§ TASK TO COMPLETE:
According to the supplied text on Uram Extreme Park, which government commissioned the chain of public areas for sports and leisure use in Kazan?

16-02-2022

Kosmos Architects + Legato Sports Architecture: Uram Extreme Park, Kazan

Legato Sports Architecture, Kosmos Architects,

Ilya Ivanov,

Kazan, Russia,

Sport & Wellness,

The youth culture pavilion in Kazan’s Uram Extreme Park is a form of architecture that establishes a relationship with its surroundings on a pedestrian and urban scale. Kosmos + Legato Sports Architecture draw their inspiration from street culture, using the materials and forms typical of industrial constructions.



Kosmos Architects + Legato Sports Architecture: Uram Extreme Park, Kazan

The youth culture pavilion by Kosmos + Legato Sports Architecture in Kazan’s Uram Extreme Park is the most recent link added to a chain of public areas for sports and leisure use commissioned by the government of Tatarstan for the city of Kazan. Despite its historic vocation and the wealth of its heritage, the capital of the Russian republic of Tatarstan is demonstrating a strong desire for change, using territorial planning to respond to the demands of parts of the population of different ages with very different interests.

§ DATA EXTRACT:
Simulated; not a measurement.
{"formula": "Ag2MgGeSe4", "space_group": "I-4", "property": "surface energy and band edges", "of": {"face": "(0 0 1)", "terminations": ["Ag (out of AgMg), with 2 Se at 1.47 Å beneath it as cut", "Mg (out of AgMg), with 2 Se at 1.47 Å beneath it as cut"]}, "method": {"name": "r²SCAN+rVV10 on a slab", "program": "dft"}, "notes": ["The cut shares one plane's atoms unevenly between the two sides, and a face that ends in a whole plane can have very different values.", "The cut breaks 5.6 Ag–Se (2.62 Å) and 5.6 Mg–Se (2.56 Å) bonds per nm², for the two new faces together.", "The slab's two sides differ, so its energy and stress are their means, and any pair of numbers is in the order of the terminations.", "The slab is bare and stoichiometric. A learned potential (PET-OMat) chose its cut.", "The remaining notes are on the crystal's structure and ground state.", "r²SCAN+rVV10 puts Cu's and Ag's filled d levels too high, so such a compound's gap is typically 0.6 to 1.1 eV too narrow, and can close."], "caution": "Some of these results are doubtful; see the notes after them.", "structure": {"cell": {"a": 5.997, "c": 11.311}, "sites": [["Ag", "2a", 0, 0, 0], ["Ag", "2c", 0, 0.5, 0.25], ["Mg", "2b", 0, 0, 0.5], ["Ge", "2d", 0, 0.5, 0.75], ["Se", "8g", 0.2252, 0.2665, 0.63]], "relaxed_in": "r²SCAN+rVV10", "starting_structure": "a calculated one from the Alexandria database", "slab": {"atoms": 32, "thickness_A": 22.6, "surface_cell": {"a": 6.0, "b": 6.0, "gamma": 90.0}}}, "values": {"mean_surface_energy_J_per_m2": null, "ionisation_energy_eV": null, "electron_affinity_eV": null}, "ground_state": {"method": "r²SCAN+rVV10", "program": "dft", "energy_above_hull_meV_per_atom": 29, "magnetic_order": "none"}, "notes_on_the_results": {"notes": ["As cut, the slab has an electric field inside, from a polar cut or from charge that passes between its sides, and it wasn't relaxed. Another termination of this face needn't have one. Such a field tilts a slab's levels, and makes its energy depend on its thickness. So its figures are unreliable, and none is given as a value."], "on_the_method": {"known_error": "None applies, since it gives no value."}}, "run_times": {"this_property": ["The learned potential PET-OMat, first guess at the structure, which DFT may not use (8 atoms): 7 s on 4 vCPUs (AMD EPYC).", "The learned potential PET-OMat, screening and relaxations of candidate slabs, 5 runs (at most 128 atoms): from 73 s (1 face) to 7.9 min (14 faces) on 16 vCPUs (AMD EPYC), summing to 14 min.", "r²SCAN+rVV10 single point, 35 runs: from 12 s (16 atoms, 96 k-points) to 7.4 min (96 atoms, 28 k-points, cell with vacuum) on 16 vCPUs (AMD EPYC), summing to 61 min.", "r²SCAN+rVV10 single point, 6 runs: from 17 s (8 atoms, 128 k-points) to 49 s (16 atoms, 80 k-points) on 4 vCPUs (AMD EPYC), summing to 2.9 min.", "r²SCAN+rVV10 relaxation in a fixed cell, 7 runs (cell with vacuum): from 55 s (32 atoms, 8 k-points, 7 steps) to 4.6 min (80 atoms, 6 k-points, 9 steps) on 16 vCPUs (AMD EPYC), summing to 16 min.", "r²SCAN+rVV10 single point with band energies, 3 runs (cell with vacuum): from 1.9 min (48 atoms, 16 k-points, bands at 20 k-points) to 4.1 min (80 atoms, 12 k-points, bands at 14 k-points) on 16 vCPUs (AMD EPYC), summing to 8.0 min.", "r²SCAN+rVV10 single point with band energies, 2 runs (8 atoms, bands at 1 k-point): 9 s (75 k-points) and 11 s (5×5×5 k-mesh) on 4 vCPUs (AMD EPYC).", "HSE06 single point with band energies (8 atoms, 75 k-points, bands at 2 k-points): 35 s on 16 vCPUs (AMD EPYC).", "HSE06 single point (32 atoms, 6 k-points, cell with vacuum): 17 min on 16 vCPUs (AMD EPYC).", "Together these used 31 vCPU-hours.", "These runs were for 9 cuts of its faces together."]}}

§ ANSWER TO THIS PROBLEM:
The government of Tatarstan.